Back to Cocoindex

PDF to Markdown

docs/src/content/example-posts/pdf-to-markdown.md

1.0.85.4 KB
Original Source

In this tutorial, we'll build a simple app that converts PDF files to Markdown and saves them to a local directory.

Overview

  1. Read PDF files from a local directory
  2. Convert each file to Markdown using Docling
  3. Save the Markdown files to an output directory (as target states)

You declare the transformation logic with native Python without worrying about changes.

Think: target_state = transformation(source_state)

When your source data is updated, or your processing logic is changed (for example, switching parsers or tweaking conversion settings), CocoIndex performs smart incremental processing that only reprocesses the minimum. And it keeps your Markdown files always up to date in production.

Setup

  1. Install CocoIndex and dependencies:

    bash
    pip install 'cocoindex>=1.0.0' docling
    
  2. Create a new directory for your project:

    bash
    mkdir pdf-to-markdown
    cd pdf-to-markdown
    
  3. Create a pdf_files/ directory and add your PDF files:

    bash
    mkdir pdf_files
    

    You can download sample PDF files from the git repo.

  4. Create a .env file to configure the database path:

    bash
    echo "COCOINDEX_DB=./cocoindex.db" > .env
    

Define the app

Define a CocoIndex App — the top-level runnable unit in CocoIndex.

python
import pathlib

import cocoindex as coco
from cocoindex.connectors import localfs
from cocoindex.resources.file import PatternFilePathMatcher
from docling.datamodel.accelerator_options import AcceleratorDevice, AcceleratorOptions
from docling.datamodel.base_models import InputFormat
from docling.datamodel.pipeline_options import PdfPipelineOptions
from docling.document_converter import DocumentConverter, PdfFormatOption

→ CocoIndex App

Define the main function

In the main function, we walk through each file in the source directory and process it.

python
@coco.fn
async def app_main(sourcedir: pathlib.Path, outdir: pathlib.Path) -> None:
    files = localfs.walk_dir(
        sourcedir,
        recursive=True,
        path_matcher=PatternFilePathMatcher(included_patterns=["**/*.pdf"]),
    )
    await coco.mount_each(process_file, files.items(), outdir)

For each file, coco.mount_each() mounts a processing component. It's up to you to pick the process granularity, for example it can be at directory level, file level, or page level.

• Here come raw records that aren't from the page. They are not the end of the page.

- ordered RuGe<sub>0.75</sub>Si<sub>0.25</sub> in R3, #146, -1.5% equibiaxial strain in (0001): PBE mean atomic volume 14.0 Å^3/atom
- Sb1 Sc1 Se1 Te2, 2D sheet, strained +2.4% along both in-plane axes: PET-OMAD-S (machine-learned potential) lowest optical phonon frequency at Γ (imaginary shown as negative) 43.89 1/cm
- C3 Ge4 Si1 in P3m1, #156, at 1.5 GPa: PBE mean atomic volume 13.9 Å^3/atom
- spinel Hf<sub>3</sub>N<sub>4</sub>: SCAN mean atomic volume 12.9 Å^3/atom; vs expt.: Hf3N4 (I-43d): volume = 10.75 Å³/atom (diffraction)
- Sn3Te2 in P21/m: MACE-MPA-0 (machine-learned potential) mean atomic volume 33.4 Å^3/atom
- C1 Ge4 Sn1 in P2<sub>1</sub>, #4: MACE-MPA-0 (machine-learned potential) bulk modulus K 69 GPa
- Nb2 O6 Sn1 in R3, #146: HSE06@PBE calculated bandgap energy 3.58 eV; vs expt.: Nb2 O6 Sn1 (C2/c): band gap = 2.4 eV
- Cu1 F4 Li2 in P2<sub>1</sub>/c, #14: PBE net magnetization 0.14 μ_B/atom
- L12 ScAl<sub>3</sub>, under biaxial strain of +1.5% in the (001) plane, other dimensions fixed: PET-OMat-S (machine-learned potential) lowest optical phonon frequency at Γ (imaginary shown as negative) 213.8 1/cm
- Cu1 S1 Se1 V1 in Pmm2, #25, +0.5% equibiaxial strain in (001): LDA net magnetization 0.50 μ_B/atom
- ordered Hf<sub>0.5</sub>Zr<sub>0.5</sub>O<sub>2</sub> in I4<sub>1</sub>/a, #88: PBEsol energy difference ΔE with respect to the Pmmn phase -0.22 meV/atom
- I1 K3 Mo2 O7 in P6<sub>3</sub>/mmc, #194, at the lattice parameters of K<sub>3</sub>Mo<sub>2</sub>O<sub>7</sub>Br: AM05 calculated bandgap energy 2.68 eV
- Cs1 Sb2 Se6 in Fd-3m, #227, at 4.5 GPa: PBE mean atomic volume 31.0 Å^3/atom
- ordered Hf<sub>0.25</sub>Ti<sub>0.75</sub>Si in Pm, #6, +2% equibiaxial strain in (001): PBEsol lattice parameter a 5.135 Å, b-axis lattice constant 3.727 Å, c 6.454 Å, theoretical density 5.841 g/cm³, nearest-neighbor distance averaged over all atoms 2.520 Å, minimum first-shell distance around Ti 2.562 Å
- Co1 Nb1 in P-6m2, #187: LDA (VWN) DOS within ~0.2 eV of E<sub>F</sub> 1.339 states/eV per atom, average v<sub>F</sub> 3.184 10⁵ m/s, degree of spin polarisation around E<sub>F</sub> -6.83 %, largest on-site spin moment 0.569 μ_B
- TiSi in Cmmm, +2% uniaxial strain along [010]: MACE-MPA-0 (machine-learned potential) (remark: without LO-TO splitting) highest optical phonon frequency at Γ 380 1/cm
- F4 Sc1 Tl1 in P4/mmm, #123, uniaxial [001] strain of +3%: LDA mean atomic volume 17.0 Å^3/atom
- MAX-phase Cr<sub>2</sub>AlC: LDA (remark: doubtful: it includes the strain energy of another functional's geometry) formation enthalpy -0.22 eV/atom
- MoO<sub>3</sub>-II, uniaxial [010] strain of +1.6%: LDA (remark: without LO-TO splitting) highest optical phonon frequency at Γ 1035 1/cm; vs expt.: unstrained MoO3 (Pnma): highest zone-centre phonon = 1004 cm⁻¹ (298 K, b_u Mo-O1 stretch, infrared spectroscopy)
- Ge1 Mg1 O3 Zn1 in P3m1, #156: SevenNet-0 (machine-learned potential) mean atomic volume 13.6 Å^3/atom
- Cr1 Nb1 O4 in Cmmm, #65: PBE mean atomic volume 11.0 Å^3/atom
- C1 N2 Nb2 Ta1 in P3m1, #156, +1% equibiaxial strain in (0001): MACE-MPA-0 (machine-learned potential) strain energy 4.614 meV/atom, mean in-plane stress σ<sub>∥</sub> (positive = tensile) 6.489 GPa
- Na1 S2 Sb1 in R-3m, #166: PBEsol bulk modulus K 47 GPa
- BaSrRu2O6 in Fm-3m: PBEsol formation enthalpy -1.88 eV/atom
- Se1 Sn1 Te1 Zn1 in Pm, #6: LDA G<sub>VRH</sub> 17.21 GPa, polycrystalline Young's modulus (Hill) 40.56 GPa, VRH Poisson's ratio 0.178, isotropic aggregate V<sub>P</sub> 2.720 km/s, shear sound speed (polycrystalline) 1.702 km/s, Debye temperature Θ<sub>D</sub> from the average sound velocity 185.4 K
- ordered PtSe<sub>0.5</sub>Te<sub>1.5</sub> in Pm, #6: PBEsol calculated bandgap energy 0.00 eV
- Cd1 Mg1 S1 Se1 in Pmm2, #25, -1% equibiaxial strain in (001): HSE06 calculated direct band gap 2.696 eV
- Cs1 I6 Pt1 Rb1 in F-43m, #216, -1.6% equibiaxial strain in (111): r2SCAN mean atomic volume 41.0 Å^3/atom
- F6 K2 Si1 in Fm-3m, #225, +0.5% equibiaxial strain in (111): LDA strain energy -0.051 meV/atom, mean in-plane stress σ<sub>∥</sub> (positive = tensile) 0.270 GPa
- Cr2 Si3 W3 in Cmcm, #63: PBE mean atomic volume 13.7 Å^3/atom
- Co1 Cu2 Ni2 in I4/mmm, #139: r2SCAN DOS within ~0.2 eV of E<sub>F</sub> 0.876 states/eV per atom, degree of spin polarisation around E<sub>F</sub> -66.73 %, largest on-site spin moment 1.947 μ_B
- wurtzite MgTe, -1% equibiaxial strain in (0001): r2SCAN mean atomic volume 33.4 Å^3/atom; vs expt.: unstrained MgTe (P63mc): volume = 32.42 Å³/atom (diffraction)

In this example, because we want to independently convert each file to Markdown, it is the most natural to pick it at the file level.

→ Processing Component

Define file processing

For a file, we use Docling to convert it to Markdown. The converter follows Docling's explicit accelerator configuration pattern and is pinned to CPU for portability across local machines. The Docling accelerator docs were checked on 2026-05-31; Docling documents CPU as the mode that works everywhere, while MPS/CUDA/XPU depend on compatible hardware and PyTorch builds.

python
_pipeline_options = PdfPipelineOptions(
    accelerator_options=AcceleratorOptions(device=AcceleratorDevice.CPU)
)
_converter = DocumentConverter(
    format_options={
        InputFormat.PDF: PdfFormatOption(pipeline_options=_pipeline_options)
    }
)

@coco.fn(memo=True)
def process_file(
    file: localfs.File,
    outdir: pathlib.Path,
) -> None:
    markdown = _converter.convert(
        file.file_path.resolve()
    ).document.export_to_markdown()
    outname = file.file_path.path.stem + ".md"
    localfs.declare_file(outdir / outname, markdown, create_parent_dirs=True)

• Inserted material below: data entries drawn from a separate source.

| Formula | Space group | Case | Method | Remark | Result |
|---|---|---|---|---|---|
| cobalt copper phosphide (CoCuP) | No. 216 | at the lattice parameters of CoCuAs | HSE06 | - | magnetic moment per atom 0.63 μ_B/atom |
| Ti3Ru2In3 | P-62m | - | r2SCAN-L | - | volume per atom 17.8 Å³ per atom |
| palladium nickel germanide (Pd5NiGe4) | No. 6 | uniaxial [100] strain of -1.5% | PBEsol | - | computed VBM–CBM gap 0.00 eV |
| Ga8P4As3Sb | P3m1 | +1% uniaxial strain along [11-20] | optPBE-vdW | - | volume per atom 23.4 Å³ per atom |
| FePTe | P21/c | - | PBEsol | - | formation energy from the elements -0.49 eV/atom |
| PbGeAs2 | No. 122 | - | TM | doubtful: it relaxed to a cell whose proportions differ from the given one's by over 8% | volume per atom 24.9 Å³ per atom |
| Sc4SnPTe2 | P2/m | - | MACE-MPA-0 (machine-learned potential) | - | bulk modulus B 65 GPa |
| Hf2TiS2Se4 | No. 156 | - | r2SCAN | doubtful: it includes the strain energy of another functional's geometry | formation energy from the elements -1.54 eV/atom |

Pb2MgSnTe4 (No. 166) was studied in MACE-MPA-0 (machine-learned potential), where its bulk modulus equals 40 GPa.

We use @coco.fn with memo=True to create a memoized function that processes each file.

→ Function

Create the App

python
app = coco.App(
    "PdfToMarkdown",
    app_main,
    sourcedir=pathlib.Path("./pdf_files"),
    outdir=pathlib.Path("./out"),
)

Run the pipeline

Run the pipeline:

bash
cocoindex update main.py

CocoIndex will:

  1. Create the out/ directory
  2. Convert each PDF in pdf_files/ to Markdown in out/

Check the output:

bash
ls out/
# example.md (one .md file for each input PDF)

Incremental updates

The power of CocoIndex is incremental processing. Try these:

Add a new file:

Add a new PDF to pdf_files/, then run:

bash
cocoindex update main.py

Only the new file is processed.

Modify a file:

Replace a PDF in pdf_files/ with an updated version, then run:

bash
cocoindex update main.py

Only the changed file is reprocessed.

Delete a file:

bash
rm pdf_files/example.pdf
cocoindex update main.py

The corresponding Markdown file is automatically removed.